Why wouldn't AGI's utility function change over time like with humans?

An agent generally wants to keep valuing whatever it already values, a motive sometimes called "goal-content integrity". The reason is simple: if the agent keeps valuing it, there will be more of it. This point is often illustrated with the example of Gandhi considering whether to take a murder pill. If he takes the pill, he'll start valuing murder, causing him to murder people. But by his current values, murder is a terrible consequence, so he refuses the pill.

This logic makes preserving the utility function an "instrumentally convergent" goal, valuable as a step toward a wide range of terminal goals.[1]

Despite this, the values of humans do change over time. How come? Human motivations are complex and not well described as coherent maximization of any utility function, which makes it hard to give a definite answer. Here are some of the effects that are at play:

  • Our ability to control our own "source code" is limited. Even when we want to stabilize our values, we don't always succeed: consider an idealistic young person who goes into politics hoping to keep caring about helping people, but then is corrupted into caring only about power.

  • Even where we have control, we may not have understanding. We may worry that, if we try to articulate our values and stabilize ourselves toward caring about them, we'll overlook some crucial part and optimize it away.

  • We have a concept of moral progress: we may see ourselves as constructing our values, or think of our current values as a provisional guess at our "true" values.

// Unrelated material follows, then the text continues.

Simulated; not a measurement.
{"material": "Ni(111) on Ca-ended CaSnO₃(010) (orthorhombic perovskite structure)", "family": "metal films on oxides and halides", "design": {"metal": "Ni(111)", "substrate": "CaSnO3(010):Ca"}, "interface": "Ni(111) on Ca-ended CaSnO₃(010) (orthorhombic perovskite structure)", "metal_structure": "fcc", "model": "A clean film on a clean face, at 0 K. It is strained to a common cell with at least six of its atoms to a layer, and never to a smaller one or a multiple of that, even where the two lattices match, so it usually meets the face at many different sites. The work of adhesion is the work to part them, or twice the metal's surface energy if that is less. The contact angle follows from it by the Young–Dupré equation.", "method": "r²SCAN+rVV10 with PAW at 450 eV, in the DFT code. The learned potential PET-MAD searched for the face's reconstruction and the film's placing, and DFT relaxed the lowest that it found, with the ceramic's lower half held and the film's outer layers rigid. There is no dipole correction. Each material's crystal and surface energy, and an insulator's band edges, were calculated once beforehand, and aren't among this design's timed runs.", "check_against_measurements": {"summary": "The work of adhesion was compared with published wetting, mostly read at second hand (Harding 1970, Ogino 1973, Li 1992, Gladkikh 2015, and others). Nearly all is of liquid drops, whose works were divided by 0.78, the median ratio of the liquids' measured tensions to the calculated surface energies. On 46 pairs, changes were 0.73 J/m² off, against 0.84 for predicting none, but changes of substrate alone were no better than predicting none, and Fe, Co and Ni on silica came out about 1 J/m² too low. So the least change is supported only for a change of metal. A single contact angle, fitted to all pairs, does better, at 0.60. Pairs that reacted in the laboratory were left out, though some are allowed here, such as Ti on MgO. The angle was not scored, and the height and the barrier are unchecked. Three pairs that were found later, on Y₂O₃ and BaTiO₃, were missed by 0.4 to 0.6 J/m², and leave those figures nearly as they are. Only 16 of the listed crystals were compared, so the rest are unchecked, as are films of Sb, Bi and compounds.", "properties": {"work of adhesion": {"bar": "missed, with an error in a change of 0.73 J/m² where at most 0.45 was allowed, and 73% of signs right where 80% were needed", "least_change_taken_as_resolved": "0.8 J/m²"}}, "failed": {"a work of adhesion's change between two substrates": "an error in a change of 0.68 J/m², against a bar of 0.45 and 0.60 for predicting no change"}}, "warnings": ["This face's ending names its highest atoms, or an ionic crystal's highest cation, which needn't make up its whole outer plane.", "A barrier below about 1 eV may be no barrier at all, since r²SCAN's Fermi level stops near its own conduction edge, which lies up to 0.8 eV below HSE06's.", "The pair was screened for reactions by a potential with no spin, which can miss this metal's."], "work_of_adhesion_J_per_m2": 1.12, "work_to_part_J_per_m2": 1.12, "work_to_part_before_sides_relax_J_per_m2": 1.51, "work_to_part_by_PET_MAD_J_per_m2": 0.92, "given_back_as_sides_relax_J_per_m2": {"film": 0.31, "ceramic": 0.09}, "contact_angle_degrees": 123, "metal_surface_energy_J_per_m2": 2.47, "ceramic_surface_energy_mean_of_both_faces_J_per_m2": 1.57, "first_layer_above_highest_ceramic_atom_angstrom": 2.19, "first_layer_to_nearest_ceramic_atom": {"Ni–Ca": {"least_angstrom": 2.67, "mean_angstrom": 2.97, "film_atoms": 23, "film_atoms_near_the_least": 12, "near_means_within_angstrom": 0.35}, "Ni–O": {"least_angstrom": 2.02, "mean_angstrom": 2.77, "film_atoms": 23, "film_atoms_near_the_least": 7, "near_means_within_angstrom": 0.35}, "Ni–Sn": {"least_angstrom": 3.94, "mean_angstrom": 4.51, "film_atoms": 23, "film_atoms_near_the_least": 7, "near_means_within_angstrom": 0.35}}, "in_the_top_angstrom_of_a_cell_of_the_bare_face": "2 O and 2 Ca", "area_angstrom2": 124.7, "film_principal_strains": [0.0612, -0.0181], "angle_as_laid_between_film_shortest_in_plane_bond_and_face_shortest_repeat_degrees": 22.4, "k_mesh": [3, 2, 1], "electron_barrier_with_HSE06_edges_eV": 0.72, "ceramic_HSE06_gap_on_its_mesh_eV": 4.28, "barrier_range_over_the_middle_atoms_eV": 0.32, "barrier_definition": "The bulk's HSE06 conduction edge, lined up on the electrostatic potential at the slab's middle atoms, less the slab's r²SCAN+rVV10 Fermi level. The range is the span of those atoms' line-ups. That span is between single sites of a thin, relaxed slab, and isn't the mean's error. In 173 test designs the innermost atoms alone moved the mean by at most about 0.25 eV.", "bulk_HSE06_and_r2SCAN_edges_seconds_on_16_CPUs": 194, "crystals": ["CaSnO₃ is indexed in Pnma, with a = 5.670 Å, b = 7.870 Å, c = 5.498 Å, as DFT relaxed it. It started from the Crystallography Open Database's entry 9015404, which PET-MAD relaxed first."], "structure_relaxed_by_PET_MAD": {"cell_angstrom": [[10.995, 0.0, 0.0], [0.0, 11.341, 0.0], [0.0, 0.0, 33.363]], "elements": ["Ca", "Ca", "Ca", "Ca", "Ca", "Ca", "Ca", "Ca", "O", "O", "O", "O", "O", "O", "O", "O", "O", "O", "O", "O", "O", "O", "O", "O", "Sn", "Sn", "Sn", "Sn", "Sn", "Sn", "Sn", "Sn", "O", "O", "O", "O", "O", "O", "O", "O", "Ca", "Ca", "Ca", "Ca", "Ca", "Ca", "Ca", "Ca", "O", "O", "O", "O", "O", "O", "O", "O", "O", "O", "O", "O", "O", "O", "O", "O", "Sn", "Sn", "Sn", "Sn", "Sn", "Sn", "Sn", "Sn", "O", "O", "O", "O", "O", "O", "O", "O", "Ca", "Ca", "Ca", "Ca", "Ca", "Ca", "Ca", "Ca", "O", "O", "O", "O", "O", "O", "O", "O", "O", "O", "O", "O", "O", "O", "O", "O", "Sn", "Sn", "Sn", "Sn", "Sn", "Sn", "Sn", "Sn", "O", "O", "O", "O", "O", "O", "O", "O", "Ca", "Ca", "Ca", "Ca", "Ca", "Ca", "Ca", "Ca", "O", "O", "O", "O", "O", "O", "O", "O", "O", "O", "O", "O", "O", "O", "O", "O", "Sn", "Sn", "Sn", "Sn", "Sn", "Sn", "Sn", "Sn", "O", "O", "O", "O", "O", "O", "O", "O", "Ni", "Ni", "Ni", "Ni", "Ni", "Ni", "Ni", "Ni", "Ni", "Ni", "Ni", "Ni", "Ni", "Ni", "Ni", "Ni", "Ni", "Ni", "Ni", "Ni", "Ni", "Ni", "Ni", "Ni", "Ni", "Ni", "Ni", "Ni", "Ni", "Ni", "Ni", "Ni", "Ni", "Ni", "Ni", "Ni", "Ni", "Ni", "Ni", "Ni", "Ni", "Ni", "Ni", "Ni", "Ni", "Ni", "Ni", "Ni", "Ni", "Ni", "Ni", "Ni", "Ni", "Ni", "Ni", "Ni", "Ni", "Ni", "Ni", "Ni", "Ni", "Ni", "Ni", "Ni", "Ni", "Ni", "Ni", "Ni", "Ni", "Ni", "Ni", "Ni", "Ni", "Ni", "Ni", "Ni", "Ni", "Ni", "Ni", "Ni", "Ni", "Ni", "Ni", "Ni", "Ni", "Ni", "Ni", "Ni", "Ni", "Ni", "Ni", "Ni"], "positions_angstrom": [[2.87, 11.152, 19.477], [2.71, 5.366, 19.515], [8.16, 10.951, 19.515], [8.351, 5.379, 19.541], [10.892, 8.327, 19.474], [11.045, 2.49, 19.507], [5.521, 8.119, 19.544], [5.423, 2.541, 19.522], [3.38, 8.9, 19.802], [3.155, 3.028, 19.747], [8.612, 8.57, 19.766], [8.884, 3.103, 19.778], [4.954, 5.737, 19.833], [5.144, 0.212, 19.751], [10.573, 6.038, 19.778], [10.345, 0.217, 19.752], [1.675, 6.9, 18.168], [1.609, 1.183, 18.164], [7.134, 6.772, 18.166], [7.198, 1.153, 18.129], [1.146, 9.736, 18.212], [1.087, 4.038, 18.153], [6.568, 9.624, 18.124], [6.621, 3.966, 18.201], [2.778, 8.561, 17.792], [2.711, 2.846, 17.715], [8.199, 8.457, 17.71], [8.279, 2.844, 17.774], [-0.022, 11.34, 17.754], [0.027, 5.727, 17.744], [5.542, 11.347, 17.713], [5.496, 5.62, 17.778], [3.829, 10.278, 17.324], [3.796, 4.552, 17.353], [9.295, 10.192, 17.403], [9.323, 4.603, 17.388], [4.445, 7.39, 17.437], [4.43, 1.734, 17.408], [9.938, 7.427, 17.338], [9.95, 1.737, 17.326], [2.83, 5.996, 15.736], [2.781, 0.278, 15.694], [8.285, 5.929, 15.714], [8.338, 0.315, 15.741], [5.412, 8.8, 15.742], [5.45, 3.112, 15.725], [10.958, 8.788, 15.697], [10.923, 3.158, 15.714], [2.241, 8.331, 15.792], [2.182, 2.605, 15.76], [7.664, 8.252, 15.753], [7.723, 2.655, 15.78], [0.521, 11.112, 15.778], [0.565, 5.49, 15.77], [6.079, 11.137, 15.753], [6.023, 5.438, 15.787], [4.405, 7.343, 14.242], [4.402, 1.672, 14.236], [9.899, 7.348, 14.22], [9.905, 1.679, 14.224], [3.852, 10.184, 14.219], [3.833, 4.512, 14.23], [9.332, 10.176, 14.237], [9.351, 4.51, 14.228], [-0.015, -0.011, 13.77], [-0.001, 5.669, 13.769], [5.5, -0.009, 13.765], [5.486, 5.655, 13.775], [2.762, 8.5, 13.773], [2.754, 2.826, 13.767], [8.246, 8.49, 13.767], [8.255, 2.826, 13.771], [1.071, 9.618, 13.4], [1.071, 3.95, 13.391], [6.57, 9.617, 13.38], [6.568, 3.946, 13.396], [1.681, 6.793, 13.393], [1.679, 1.105, 13.396], [7.172, 6.771, 13.389], [7.177, 1.119, 13.386], [2.671, 11.034, 11.799], [2.671, 5.364, 11.799], [8.168, 11.034, 11.799], [8.168, 5.364, 11.799], [0.078, 8.199, 11.799], [0.078, 2.528, 11.799], [5.575, 8.199, 11.799], [5.575, 2.528, 11.799], [3.321, 8.724, 11.799], [3.321, 3.053, 11.799], [8.819, 8.724, 11.799], [8.819, 3.053, 11.799], [4.925, 5.888, 11.799], [4.925, 0.218, 11.799], [10.423, 5.888, 11.799], [10.423, 0.218, 11.799], [1.653, 6.813, 10.271], [1.653, 1.143, 10.271], [7.151, 6.813, 10.271], [7.151, 1.143, 10.271], [1.094, 9.648, 10.271], [1.094, 3.978, 10.271], [6.592, 9.648, 10.271], [6.592, 3.978, 10.271], [2.748, 8.496, 9.84], [2.748, 2.826, 9.84], [8.246, 8.496, 9.84], [8.246, 2.826, 9.84], [10.994, 11.331, 9.84], [10.994, 5.661, 9.84], [5.497, 11.331, 9.84], [5.497, 5.661, 9.84], [3.848, 10.178, 9.361], [3.848, 4.507, 9.361], [9.345, 10.178, 9.361], [9.345, 4.507, 9.361], [4.397, 7.342, 9.36], [4.397, 1.672, 9.36], [9.894, 7.342, 9.36], [9.894, 1.672, 9.36], [2.863, 5.959, 7.794], [2.863, 0.289, 7.794], [8.361, 5.959, 7.794], [8.361, 0.289, 7.794], [5.381, 8.794, 7.794], [5.381, 3.124, 7.794], [10.878, 8.794, 7.794], [10.878, 3.124, 7.794], [2.163, 8.29, 7.878], [2.163, 2.62, 7.878], [7.66, 8.29, 7.878], [7.66, 2.62, 7.878], [0.584, 11.125, 7.878], [0.584, 5.455, 7.878], [6.081, 11.125, 7.878], [6.081, 5.455, 7.878], [4.324, 7.276, 6.255], [4.324, 1.606, 6.255], [9.821, 7.276, 6.255], [9.821, 1.606, 6.255], [3.92, 10.112, 6.255], [3.92, 4.441, 6.255], [9.417, 10.112, 6.255], [9.417, 4.441, 6.255], [0.097, 0.029, 5.933], [0.097, 5.699, 5.933], [5.594, 0.029, 5.933], [5.594, 5.699, 5.933], [2.649, 8.534, 5.933], [2.649, 2.864, 5.933], [8.147, 8.534, 5.933], [8.147, 2.864, 5.933], [1.015, 9.614, 5.5], [1.015, 3.944, 5.5], [6.513, 9.614, 5.5], [6.513, 3.944, 5.5], [1.73, 6.779, 5.5], [1.73, 1.109, 5.5], [7.228, 6.779, 5.5], [7.228, 1.109, 5.5], [7.984, 10.273, 22.13], [10.072, 11.625, 21.683], [9.191, 14.188, 21.699], [8.891, 16.645, 22.173], [8.415, 7.92, 21.592], [12.316, 10.583, 22.005], [11.933, 13.066, 22.072], [11.362, 15.46, 22.0], [10.891, 17.795, 21.667], [10.386, 9.204, 22.089], [14.212, 12.109, 22.087], [13.814, 14.525, 21.649], [13.229, 17.004, 22.131], [12.675, 8.094, 21.999], [16.48, 11.178, 21.621], [16.118, 13.631, 22.148], [15.737, 16.197, 21.713], [15.144, 18.511, 22.037], [14.609, 9.481, 21.731], [7.385, 12.65, 22.018], [6.981, 15.158, 22.019], [17.605, 17.663, 22.025], [17.101, 8.766, 22.101], [7.574, 8.706, 23.911], [9.428, 10.231, 23.959], [8.957, 12.618, 23.785], [8.485, 15.095, 23.912], [7.939, 17.647, 23.964], [11.799, 9.206, 23.955], [11.318, 11.676, 23.9], [10.793, 14.124, 23.876], [10.411, 16.58, 23.927], [9.888, 7.655, 23.783], [13.728, 10.667, 23.898], [13.272, 13.172, 23.957], [12.772, 15.553, 23.904], [12.22, 18.1, 23.916], [16.017, 9.768, 23.852], [15.652, 12.173, 23.939], [15.097, 14.727, 23.864], [14.695, 17.108, 23.931], [14.169, 8.225, 23.909], [6.936, 11.217, 23.918], [17.552, 13.698, 23.978], [17.028, 16.156, 23.898], [16.574, 18.644, 23.956], [7.024, 7.331, 25.862], [8.937, 8.81, 25.862], [8.459, 11.275, 25.862], [7.981, 13.74, 25.862], [7.503, 16.206, 25.862], [11.327, 7.824, 25.862], [10.849, 10.289, 25.862], [10.371, 12.754, 25.862],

While we value the integrity of the process as a whole, and would want to stabilize our values against changes that result from, say, cosmic rays, we're often okay with changes that result from reflection.

  • We may change our values to more prosocial ones, because we're trying to cooperate with others and our motivations are partly transparent to them.

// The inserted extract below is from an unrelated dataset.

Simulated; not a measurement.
{"formula": "Rb2NaMnO4", "space_group": "P2_1/m", "property": "lattice thermal conductivity", "of": {"temperature_K": 300}, "method": {"name": "the phonons' Boltzmann equation with three-phonon, four-phonon and isotope scattering but none by spins, and wave-like tunnelling between branches, on forces from r²SCAN+U", "program": "The DFT code, phono3py 4.13 and FourPhonon 1.3, with our own scripts for the force constants", "known_error": "In our test of r²SCAN near 300 K on 7 crystals with such strongly damped phonons, it was typically a factor of 1.4 from the measured value, and mostly too low. None of those was a metal or a magnet, or held hydrogen."}, "notes": ["The conductivity is a mean over directions, for the perfect lattice as it is at 0 K, whether or not that survives to this temperature.", "The force constants were fitted to the forces in 86 randomly displaced supercells, with Born charges found by perturbation theory with PBEsol+U, on the crystal as relaxed in that, with a U of 3.9 eV on Mn.", "The forces are those of the ferromagnetic state that was calculated, at 0 K. Heat that the spins carry is left out, and so is their scattering of phonons. That scattering would lower the lattice's part, above all where the spins are disordered. In our test at 300 K, MnF₂, MnO and MnTe, and NiO and Fe₂O₃ with a U, came out at 0.7 to 1.4 times their measured conductivities, but Cr₂O₃ at 3.4 times.", "The strongest bonds set the cubic forces' share, which says little of a loosely held atom.", "The carriers' medians are weighted by the heat that each mode carries, and that of the free path needn't be the product of the other two. These medians follow whichever modes still carry the heat, so more scattering can raise them.", "Branches are counted from the lowest at each wavevector.", "The phonons' mesh has 567 wavevectors, and a listed mode's share of the heat is that of all its equivalent wavevectors together. The modes nearest Γ also stand for the longer waves that the mesh misses, so their shares, and those of the lowest frequencies, depend on the mesh. The four-phonon rates are sampled at random, so the lifetime and share of a mode that is scattered mostly that way can be far off.", "Tunnelling between branches is in the conductivity, and is left out of the shares of the heat and of the medians.", "An element's sites are numbered in the order in which the structure lists them.", "The heat capacity and the diffusivity too are the vibrations' alone.", "Wavevectors q are in the reciprocal axes of the conventional cell.", "The remaining notes are on the crystal's structure and ground state.", "In our tests on oxides, the gap in r²SCAN with a U missed measured ones by 0.5 eV on average, and was about as often too wide as too narrow.", "r²SCAN+U can choose the wrong magnetic order, or give one to a crystal that really has none."], "caution": "Some of these results are doubtful; see the notes after them.", "structure": {"cell": {"a": 5.903, "b": 5.963, "c": 7.869, "beta": 92.45}, "sites": [["Rb", "2e", 0.1298, 0.25, 0.1749], ["Rb", "2e", 0.6953, 0.25, 0.489], ["Na", "2e", 0.6205, 0.25, 0.9702], ["Mn", "2e", 0.2015, 0.25, 0.7446], ["O", "2e", 0.2002, 0.25, 0.5307], ["O", "2e", 0.9338, 0.25, 0.8145], ["O", "4f", 0.3423, 0.0218, 0.8242]], "relaxed_in": "r²SCAN+U (U = 1.7 eV on Mn)", "starting_structure": "a measured one from the Crystallography Open Database"}, "values": {"conductivity_W_per_m_K": 0.74, "conductivity_by_axis_W_per_m_K": {"a": 0.75, "b": 0.76, "c": 0.7}, "isotopically_pure_conductivity_W_per_m_K": 0.74, "conductivity_in_100_nm_grains_W_per_m_K": 0.68, "conductivity_by_axis_within_one_100_nm_grain_W_per_m_K": {"a": 0.67, "b": 0.72, "c": 0.63}, "frequency_below_which_heat_is_carried_in_100_nm_grains_cm-1": {"50%": 47, "90%": 264}, "percent_of_heat_by_the_lowest_three_branches_in_100_nm_grains": 55, "lattice_thermal_diffusivity_mm2_per_s": 0.37, "isochoric_heat_capacity_MJ_per_m3_K": 1.98, "heat_carriers": {"median_free_path_nm": 3.2, "median_speed_km_per_s": 2.0, "median_lifetime_ps": 1.7, "percent_of_heat_capacity_that_carries_half_the_heat": 1.1}, "frequency_below_which_heat_is_carried_cm-1": {"50%": 39, "90%": 247}, "percent_of_heat_by_frequency_cm-1": {"0 to 50": 58, "50 to 100": 24, "100 to 150": 5, "150 to 200": 2, "200 to 250": 1, "250 to 300": 1, "300 to 350": 3, "350 to 400": 2, "over 400": 3}, "percent_of_heat_by_branch": {"1": 13, "2": 30, "3": 17, "4": 4, "5": 4, "6": 2, "7 to 48": 29}, "modes_that_carry_the_most_heat": [{"branch": 2, "at": "q = (1/9, 0, 0)", "equivalent_wavevectors": 2, "frequency_cm-1": 15, "speed_km_per_s": 2.4, "lifetime_ps": 45, "percent_of_heat": 5.5}, {"branch": 3, "at": "q = (0, 0, 1/7)", "equivalent_wavevectors": 2, "frequency_cm-1": 28, "speed_km_per_s": 4.5, "lifetime_ps": 9.3, "percent_of_heat": 3.8}, {"branch": 2, "at": "q = (0, 0, 1/7)", "equivalent_wavevectors": 2, "frequency_cm-1": 14, "speed_km_per_s": 2.3, "lifetime_ps": 33, "percent_of_heat": 3.6}, {"branch": 2, "at": "q = (0, 1/9, 0)", "equivalent_wavevectors": 2, "frequency_cm-1": 14, "speed_km_per_s": 2.2, "lifetime_ps": 28, "percent_of_heat": 2.8}, {"branch": 2, "at": "q = (1/9, 1/9, 0)", "equivalent_wavevectors": 4, "frequency_cm-1": 23, "speed_km_per_s": 2.8, "lifetime_ps": 7.2, "percent_of_heat": 1.9}, {"branch": 2, "at": "q = (1/9, 1/9, 1/7)", "equivalent_wavevectors": 4, "frequency_cm-1": 28, "speed_km_per_s": 3.1, "lifetime_ps": 5.6, "percent_of_heat": 1.7}, {"branch": 3, "at": "q = (1/9, 1/9, 0)", "equivalent_wavevectors": 4, "frequency_cm-1": 29, "speed_km_per_s": 3.5, "lifetime_ps": 3.5, "percent_of_heat": 1.5}, {"branch": 2, "at": "q = (0, 1/9, 1/7)", "equivalent_wavevectors": 4, "frequency_cm-1": 23, "speed_km_per_s": 2.5, "lifetime_ps": 6.7, "percent_of_heat": 1.4}], "heat_capacity_weighted_anharmonic_linewidth_percent_of_frequency": 7.8, "that_linewidth_without_four_phonon_scattering_percent": 4.4, "cubic_forces_at_classical_thermal_displacements_percent_of_harmonic": 19, "four_phonon_percent_of_heat_carrying_phonons_scattering": 32, "tunnelling_percent_of_conductivity": 35}, "ground_state": {"method": "r²SCAN+U", "program": "dft", "energy_above_hull_meV_per_atom": 0, "magnetic_order": "ferromagnetic", "kind_of_order_is_decided_in_this_method": false}, "notes_on_the_results": {"notes": ["The conductivity would be 48% higher without four-phonon scattering, and unchanged in the relaxation-time approximation.", "Our own correction for the longest sound waves, which phono3py's mesh samples poorly, gives 9% of the conductivity.", "The grains' walls are taken to scatter every phonon. The conductivity in grains includes 0.26 W/(m K) of tunnelling, which was calculated again with the walls' scattering added to the modes' widths. The values by axis within one grain include tunnelling.", "Tunnelling isn't calculated again for the mean values without four-phonon scattering and with one isotope of each element, but is held at 0.26 W/(m K).", "By the fitted force constants, the lowest optical mode at Γ is 40 cm⁻¹, moving the atoms mostly along a, with 67% of its kinetic energy on Rb (57% on Rb1 and 10% on Rb2) and 19% on O (13% on O3); and the lowest mode of the waves that double the cell, at q = (1/2, 0, 0), is 22 cm⁻¹, with 52% of its kinetic energy on Rb (52% on Rb1) and 40% on O (23% on O3 and 17% on O2). Under 40 cm⁻¹ the fit can be off by tens of cm⁻¹, and can hide a weak instability. A mode can be low because its atoms are heavy, so these shares needn't show which atom is held most loosely.", "At 300 K its phonons are strongly damped. Heat then also shifts their frequencies, which is left out, and can change the value by a third or more.", "A separate calculation of its harmonic spectrum, by frozen waves, found no imaginary mode at its own wavevectors.", "The remaining notes are on the crystal's structure and ground state.", "The magnetic order is undecided, since the lowest states are too close to rank with confidence.", "The gap depends on the order: in r²SCAN+U and on the same k-points, another state, with opposed spins and no net moment, has a gap that is 0.18 eV wider."]}, "run_times": {"this_property": ["Drawing of randomly displaced supercells: 2 s on 4 vCPUs (AMD EPYC).", "r²SCAN+U single point, 90 runs (spin-polarised): from 10 s (48 atoms, 4 k-points) to 51 s (80 atoms, 2×2×2 k-mesh) on 16 vCPUs (AMD EPYC), summing to 34 min.", "PBEsol+U single point, 4 runs (16 atoms, spin-polarised): from 8 s (24 k-points, light settings) to 14 s (36 k-points) on 4 vCPUs (AMD EPYC), summing to 43 s.", "PBEsol+U single point (16 atoms, 150 k-points, spin-polarised): 12 s on 16 vCPUs (AMD EPYC).", "PBEsol+U search for the lowest filling of the orbitals, 2 runs (16 atoms, 12 k-points, spin-polarised, light settings): 7 s each on 4 vCPUs (AMD EPYC).", "PBEsol+U relaxation (16 atoms, 36 k-points, spin-polarised, 6 steps): 15 s on 16 vCPUs (AMD EPYC).", "PBEsol+U single point with band energies, 3 runs (16 atoms, 150 k-points, spin-polarised): from 14 s (bands at 9 k-points) to 21 s (bands at 99 k-points) on 16 vCPUs (AMD EPYC), summing to 52 s.", "PBEsol+U DFPT permittivity and Born charges with their ground state (16 atoms, 60 k-points, further k-points of its own for the field's response, spin-polarised): 56 s on 16 vCPUs (AMD EPYC).", "phono3py and FourPhonon, phonon Boltzmann transport with three-phonon scattering and randomly sampled four-phonon processes, after a fit of force constants to given forces (16 atoms, 567 three-phonon q-points): 4.9 min on 16 vCPUs (AMD EPYC).", "Together these used 11 vCPU-hours."]}}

Analogous effects can apply to AI systems, which may also come out of a training process without fully coherent goals:

  • If an AGI is under development, and its human coders change its values, it may have no choice in the matter (although it might try to resist that change).

  • Even with full access to its source code, it might realize it doesn't understand the consequences of stabilizing itself. (Maybe it understands some of the difficulty of the alignment problem.)

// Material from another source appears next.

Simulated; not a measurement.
{"formula": "Co3Ni4Pd", "space_group": "C2/m", "property": "magnetic ground state among collinear orders", "method": {"name": "r²SCAN", "program": "dft", "known_error": "On metals of V to Ni other than oxides and halides in our tests, it told rightly whether a magnet has a net moment or is an antiferromagnet in 82 of 96, made strong magnets' net moments 14% too large on average, and gave moments to 13 of 22 that have no magnetic order. Its competing phases and elements may have used any of our builds. Put on one zero, their energies agreed within 0.13 meV per atom in nine of ten, but about one magnetic run in fifty ended in another state."}, "notes": ["The moments are spins alone, and a site's is that within a sphere whose radius is about 0.4 of its atom's shortest bond.", "A label such as Co1 counts that element's sites, in the structure's order.", "Moments that are too large can reverse the polarisation's sign, as they do in iron.", "r²SCAN puts the magnetic metals Cr, Fe and Co too low in energy beside many of their compounds, so one that has been made can seem unstable, most of all where that element is among its competing phases.", "In our tests r²SCAN made most magnetic metals' net moments too large, a few by over half. A weak moment can be several times too large, and even a large one may not be real."], "caution": "Some of these results are doubtful; see the notes after them.", "structure": {"cell": {"a": 8.023, "b": 3.58, "c": 6.926, "beta": 115.36}, "sites": [["Co", "2a", 0, 0, 0], ["Co", "4i", 0.497, 0, 0.7635], ["Ni", "4i", 0.2481, 0, 0.3646], ["Ni", "4i", 0.2514, 0, 0.8822], ["Pd", "2c", 0, 0, 0.5]], "relaxed_in": "r²SCAN", "starting_structure": "a calculated one from the Alexandria database"}, "values": {"magnetic_order": "ferromagnetic", "kind_of_order_is_decided_in_this_method": true, "net_moment_μB_per_formula_unit": 8.93, "magnetisation_T": 1.16, "site_moments_μB": {"Co1": 2.05, "Co2": 2.05, "Ni1": 0.8, "Ni2": 0.8, "Pd": 0.28}, "spin_polarisation_at_fermi_level_percent": -69, "list_of_orders": [{"order": "parallel spins", "energy_meV_per_magnetic_atom": 0}, {"order": "spins opposed in none of the Co2–Ni2 pairs at 2.42 Å, none of the Co1–Co2 pairs at 2.42 Å, none of the Ni2–Ni2 pairs at 2.43 Å and all of the Ni1–Ni1 pairs at 2.58 Å", "energy_meV_per_magnetic_atom": 43}, {"order": "spins opposed in none of the Co2–Ni2 pairs at 2.42 Å, none of the Co1–Co2 pairs at 2.42 Å, all of the Ni2–Ni2 pairs at 2.43 Å and none of the Ni1–Ni1 pairs at 2.58 Å (0.5 μB on Ni)", "energy_meV_per_magnetic_atom": 100}, {"order": "spins opposed in all of the Co2–Ni2 pairs at 2.42 Å, half of the Co1–Co2 pairs at 2.42 Å and half of the Ni2–Ni2 pairs at 2.43 Å (0.2 μB on only half of the Ni)", "energy_meV_per_magnetic_atom": 167}]}, "ground_state": {"method": "r²SCAN", "program": "dft", "energy_above_hull_meV_per_atom": 47}, "notes_on_the_results": {"notes": ["By their coarse meshes of k-points, the list's energies can be several meV off.", "The polarisation is averaged over about 0.1 eV, and is negative since it favours the minority spin.", "This is the lowest state found from 37 collinear starts. The list's distances and energies, per Co or Ni atom, are from rougher runs with fewer k-points, on the structure relaxed from parallel spins. With the two compared states relaxed and with the full k-points, the best other state lies 37 meV per Co or Ni atom higher. The list leaves out further states, from +104 up."]}}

  • Some AGIs may be programmed with indirect normativity.

  • AGIs may change their utility function as part of a deal with other agents who can read their source code.

Whether agents would see reasons to self-modify toward a fixed utility function in the longer run, as these individual issues were resolved, is a matter of disagreement among the authors of this answer. But in a mature self-modifying superintelligence, the "goal content integrity" argument above at least means its goals won't predictably drift to ones strongly contrary to its current goals.



  1. See section 3 of this paper by Omohundro ↩︎